▶ Source extract:
---

Suppressor Variable Elimination (Core Principle): The central idea of the Pattern method is that a discriminative model weight \(\mathbf{W}\) corresponds to a unique forward model \(\mathbf{A} = \Sigma_\mathbf{X} \mathbf{W} \Sigma_\mathbf{M}^{-1}\). The activation patterns of the forward model retain only features statistically related to the target, naturally eliminating suppressor variables. PatternLocal generalizes this principle to the local non-linear setting.
Kernel-Weighted Local Regression: The formal objective of PatternLocal is: \(\mathbf{a} = \arg\min_\mathbf{u} \mathbb{E}_{\mathbf{x} \sim \mathbb{P}_\mathcal{X}} \left[ \Pi_{\mathbf{x}'_\star}(\mathbf{h}(\mathbf{x})) \| \mathbf{h}(\mathbf{x}) - \mathbf{u} \tilde{y} \|_2^2 \right] + \lambda Q(\mathbf{u})\) where \(\Pi\) is a local kernel function that enforces locality of the explanation, and \(Q\) is a regularization term.
Closed-Form Solution (Ridge Regression Form): When \(Q(\mathbf{u}) = \|\mathbf{u}\|_2^2\), a closed-form solution exists: \(\mathbf{a}_{\ell_2} = \frac{\text{Cov}_\Pi[\mathbf{h}(\mathbf{x}), \tilde{y}]}{\text{Var}_\Pi[\tilde{y}] + \lambda}\) That is, the kernel-weighted covariance between simplified features and the surrogate response, divided by the regularized variance.

---

▶ Activities:
1. What are the labeled headings that open the sections of the PatternLocal text? List all of them.
2. Answer these from the PatternLocal text:
(a) Which features do the activation patterns of the forward model retain?
(b) What does the local kernel function Π enforce?
(c) For which choice of the regularization term Q does a closed-form solution exist?

---

Relaxed surfaces of Sc3Te4 (I-43m)

Miller indices refer to the conventional cell with roughly a = 11.7 Å. A slab's termination, or an adsorbate's site, needn't be the most stable one. Unless it was free, the lattice is the bulk crystal's, which may come from another functional.

A (100) slab with O added as an adsorbate (1 O, 24 Sc and 32 Te atoms), relaxed in RPBE with the first 28 atoms held:
57
Lattice="11.8991 0 0 0 11.8991 0 0 0 23.872" pbc="T T F"
Te 4.495 4.495 5.832
Te 7.404 7.404 5.832
Te 7.361 1.477 6.07
Te 10.422 4.538 6.07
Te 1.477 7.361 6.07
Te 4.538 10.422 6.07
Te 1.591 1.591 6.177
Te 10.309 10.309 6.177
Sc 4.439 1.54 6.517
Sc 1.54 4.439 6.517
Sc 7.451 4.448 6.489
Sc 4.448 7.451 6.489
Sc 10.359 7.46 6.517
Sc 7.46 10.359 6.517
Sc 1.492 1.492 9.131
Sc 7.476 1.495 9.051
Sc 10.404 4.423 9.051
Sc 1.495 7.476 9.051
Sc 4.423 10.404 9.051
Sc 10.407 10.407 9.131
Te 10.435 1.464 9.164
Te 7.485 4.414 9.241
Te 4.414 7.485 9.241
Te 1.464 10.435 9.164
Te 4.475 1.526 9.329
Te 1.526 4.475 9.329
Te 10.373 7.425 9.329
Te 7.425 10.373 9.329
Te 1.369 7.424 11.939
Te 7.471 1.531 12.066
Te 4.444 4.53 12.104
Te 10.439 4.491 12.051
Te 4.524 10.55 12.088
Te 1.53 1.447 12.205
Te 10.479 10.448 12.206
Sc 10.458 1.515 12.256
Sc 1.576 4.4 12.298
Sc 10.309 7.502 12.34
Sc 1.592 10.384 12.278
Sc 7.49 10.413 12.42
Te 7.361 7.514 12.478
Sc 4.499 1.709 12.581
O 3.709 7.106 14.418
Sc 1.734 7.286 14.701
Sc 4.627 8.851 14.724
Sc 7.543 1.641 14.915
Sc 10.513 4.469 14.879
Sc 4.57 5.305 14.912
Te 10.413 1.597 15.184
Te 2.07 10.091 15.205
Te 1.602 4.452 15.282
Te 10.697 7.429 15.317
Sc 7.865 7.49 15.288
Te 7.257 10.498 15.286
Te 4.736 2.086 15.358
Te 7.682 4.544 15.377
Te 5.583 7.301 16.987

A (100) slab with O added as an adsorbate (1 O, 24 Sc and 32 Te atoms), relaxed in RPBE with the first 28 atoms held:
57
Lattice="11.8991 0 0 0 11.8991 0 0 0 23.872" pbc="T T F"
Te 4.495 4.495 5.832
Te 7.404 7.404 5.832
Te 7.361 1.477 6.07
Te 10.422 4.538 6.07
Te 1.477 7.361 6.07
Te 4.538 10.422 6.07
Te 1.591 1.591 6.177
Te 10.309 10.309 6.177
Sc 4.439 1.54 6.517
Sc 1.54 4.439 6.517
Sc 7.451 4.448 6.489
Sc 4.448 7.451 6.489
Sc 10.359 7.46 6.517
Sc 7.46 10.359 6.517
Sc 1.492 1.492 9.131
Sc 7.476 1.495 9.051
Sc 10.404 4.423 9.051
Sc 1.495 7.476 9.051
Sc 4.423 10.404 9.051
Sc 10.407 10.407 9.131
Te 10.435 1.464 9.164
Te 7.485 4.414 9.241
Te 4.414 7.485 9.241
Te 1.464 10.435 9.164
Te 4.475 1.526 9.329
Te 1.526 4.475 9.329
Te 10.373 7.425 9.329
Te 7.425 10.373 9.329
Te 1.616 1.318 12.029
Te 10.16 4.599 11.995
Te 7.556 1.523 12.129
Te 1.485 7.325 12.111
Te 4.492 10.4 12.053
Te 7.477 7.525 12.18
Sc 1.477 10.289 12.233
Te 10.446 10.531 12.214
Te 4.191 4.408 12.313
Sc 7.492 10.416 12.348
Sc 4.535 1.538 12.36
Sc 10.393 7.511 12.397
Sc 1.217 4.249 12.831
Sc 10.734 1.795 12.975
O 11.879 3.129 13.939
Sc 7.441 7.471 14.94
Sc 1.542 7.582 14.94
Sc 4.428 10.398 14.867
Sc 7.313 1.608 14.957
Sc 10.656 4.288 15.028
Sc 4.471 4.534 15.056
Te 1.57 10.408 15.184
Te 4.433 1.51 15.338
Te 10.414 7.301 15.341
Te 7.331 10.452 15.311
Te 7.359 4.555 15.6
Te 4.525 7.524 15.573
Te 9.976 1.54 15.824
Te 1.657 4.897 15.933

A (100) slab (24 Sc and 32 Te atoms), relaxed in RPBE with the first 28 atoms held:
56
Lattice="11.8991 0 0 0 11.8991 0 0 0 23.872" pbc="T T F"
Te 4.495 4.495 5.832
Te 7.404 7.404 5.832
Te 7.361 1.477 6.07
Te 10.422 4.538 6.07
Te 1.477 7.361 6.07
Te 4.538 10.422 6.07
Te 1.591 1.591 6.177
Te 10.309 10.309 6.177
Sc 4.439 1.54 6.517
Sc 1.54 4.439 6.517
Sc 7.451 4.448 6.489
Sc 4.448 7.451 6.489
Sc 10.359 7.46 6.517
Sc 7.46 10.359 6.517
Sc 1.492 1.492 9.131
Sc 7.476 1.495 9.051
Sc 10.404 4.423 9.051
Sc 1.495 7.476 9.051
Sc 4.423 10.404 9.051
Sc 10.407 10.407 9.131
Te 10.435 1.464 9.164
Te 7.485 4.414 9.241
Te 4.414 7.485 9.241
Te 1.464 10.435 9.164
Te 4.475 1.526 9.329
Te 1.526 4.475 9.329
Te 10.373 7.425 9.329
Te 7.425 10.373 9.329
Te 7.425 1.521 12.043
Te 10.376 4.472 12.042
Te 1.524 7.421 12.043
Te 4.476 10.372 12.042
Te 4.417 4.412 12.136
Te 7.485 7.48 12.135
Te 1.464 1.46 12.206
Sc 10.409 1.489 12.237
Sc 1.492 10.405 12.237
Te 10.437 10.433 12.206
Sc 4.422 1.494 12.317
Sc 1.497 4.417 12.318
Sc 10.404 7.475 12.317
Sc 7.48 10.399 12.317
Sc 7.465 1.535 14.855
Sc 4.451 4.446 14.886
Sc 10.363 4.432 14.854
Sc 7.452 7.445 14.886
Sc 1.545 7.458 14.856
Sc 4.44 10.355 14.855
Te 10.312 1.584 15.192
Te 1.594 10.303 15.195
Te 4.544 1.472 15.3
Te 1.48 4.536 15.301
Te 10.424 7.354 15.299
Te 7.362 10.416 15.3
Te 7.407 4.49 15.547
Te 4.499 7.397 15.56

A (100) slab with CO added as an adsorbate (1 C, 1 O, 24 Sc and 32 Te atoms), relaxed in RPBE with the first 28 atoms held:
58
Lattice="11.8991 0 0 0 11.8991 0 0 0 23.872" pbc="T T F"
Te 4.495 4.495 5.832
Te 7.404 7.404 5.832
Te 7.361 1.477 6.07
Te 10.422 4.538 6.07
Te 1.477 7.361 6.07
Te 4.538 10.422 6.07
Te 1.591 1.591 6.177
Te 10.309 10.309 6.177
Sc 4.439 1.54 6.517
Sc 1.54 4.439 6.517
Sc 7.451 4.448 6.489
Sc 4.448 7.451 6.489
Sc 10.359 7.46 6.517
Sc 7.46 10.359 6.517
Sc 1.492 1.492 9.131
Sc 7.476 1.495 9.051
Sc 10.404 4.423 9.051
Sc 1.495 7.476 9.051
Sc 4.423 10.404 9.051
Sc 10.407 10.407 9.131
Te 10.435 1.464 9.164
Te 7.485 4.414 9.241
Te 4.414 7.485 9.241
Te 1.464 10.435 9.164
Te 4.475 1.526 9.329
Te 1.526 4.475 9.329
Te 10.373 7.425 9.329
Te 7.425 10.373 9.329
Te 7.423 1.523 12.039
Te 10.374 4.475 12.042
Te 1.522 7.427 12.043
Te 4.476 10.381 12.04
Te 4.407 4.416 12.117
Te 7.484 7.481 12.133
Te 1.461 1.465 12.202
Sc 1.49 10.41 12.237
Te 10.437 10.436 12.193
Sc 4.419 1.504 12.315
Sc 10.404 1.52 12.253
Sc 1.482 4.428 12.329
Sc 10.401 7.452 12.334
Sc 7.484 10.399 12.318
Sc 7.454 1.541 14.851
Sc 10.395 4.436 14.946
Sc 4.461 4.456 14.87
Sc 1.548 7.473 14.856
Sc 7.453 7.45 14.884
Sc 4.439 10.361 14.852
Te 10.299 1.545 15.193
Te 1.593 10.319 15.19
Te 4.535 1.478 15.293
Te 1.518 4.553 15.296
Te 10.429 7.393 15.299
Te 7.358 10.423 15.297
Te 7.382 4.497 15.506
Te 4.501 7.415 15.547
C 10.482 4.315 17.255
O 10.541 4.237 18.399

A (100) slab with CO added as an adsorbate (1 C, 1 O, 24 Sc and 32 Te atoms), relaxed in RPBE with the first 28 atoms held:
58
Lattice="11.8991 0 0 0 11.8991 0 0 0 23.872" pbc="T T F"
Te 4.495 4.495 5.832
Te 7.404 7.404 5.832
Te 7.361 1.477 6.07
Te 10.422 4.538 6.07
Te 1.477 7.361 6.07
Te 4.538 10.422 6.07
Te 1.591 1.591 6.177
Te 10.309 10.309 6.177
Sc 4.439 1.54 6.517
Sc 1.54 4.439 6.517
Sc 7.451 4.448 6.489
Sc 4.448 7.451 6.489
Sc 10.359 7.46 6.517
Sc 7.46 10.359 6.517
Sc 1.492 1.492 9.131
Sc 7.476 1.495 9.051
Sc 10.404 4.423 9.051
Sc 1.495 7.476 9.051
Sc 4.423 10.404 9.051
Sc 10.407 10.407 9.131
Te 10.435 1.464 9.164
Te 7.485 4.414 9.241
Te 4.414 7.485 9.241
Te 1.464 10.435 9.164
Te 4.475 1.526 9.329
Te 1.526 4.475 9.329
Te 10.373 7.425 9.329
Te 7.425 10.373 9.329
Te 7.425 1.494 12.063
Te 4.424 4.357 12.124
Te 10.404 4.472 12.062
Te 1.506 7.429 12.124
Te 7.539 7.471 12.132
Te 4.468 10.393 12.131
Te 1.462 1.478 12.162
Sc 10.404 1.494 12.22
Sc 1.516 10.373 12.217
Te 10.414 10.433 12.152
Sc 4.419 1.464 12.343
Sc 1.526 4.458 12.348
Sc 10.43 7.477 12.349
Sc 7.432 10.371 12.347
Sc 7.498 1.517 14.891
Sc 4.451 4.314 14.893
Sc 10.375 4.405 14.891
Sc 7.584 7.438 14.904
Te 1.301 10.577 15.011
Te 4.723 7.17 15.101
Te 10.351 1.549 15.162
Sc 1.861 7.738 15.243
Te 4.568 1.426 15.309
Te 1.508 4.639 15.291
Te 10.476 7.329 15.306
Sc 4.202 10.138 15.283
Te 7.29 10.388 15.284
Te 7.467 4.426 15.589
C 2.885 8.911 16.702
O 3.632 9.674 17.33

---

▶ Replies:
1.
- Suppressor Variable Elimination (Core Principle)
- Kernel-Weighted Local Regression
- Closed-Form Solution (Ridge Regression Form)

2.
(a) Only features statistically related to the target.
(b) Locality of the explanation.
(c) When Q(u) is the squared L2 norm of u, ‖u‖₂².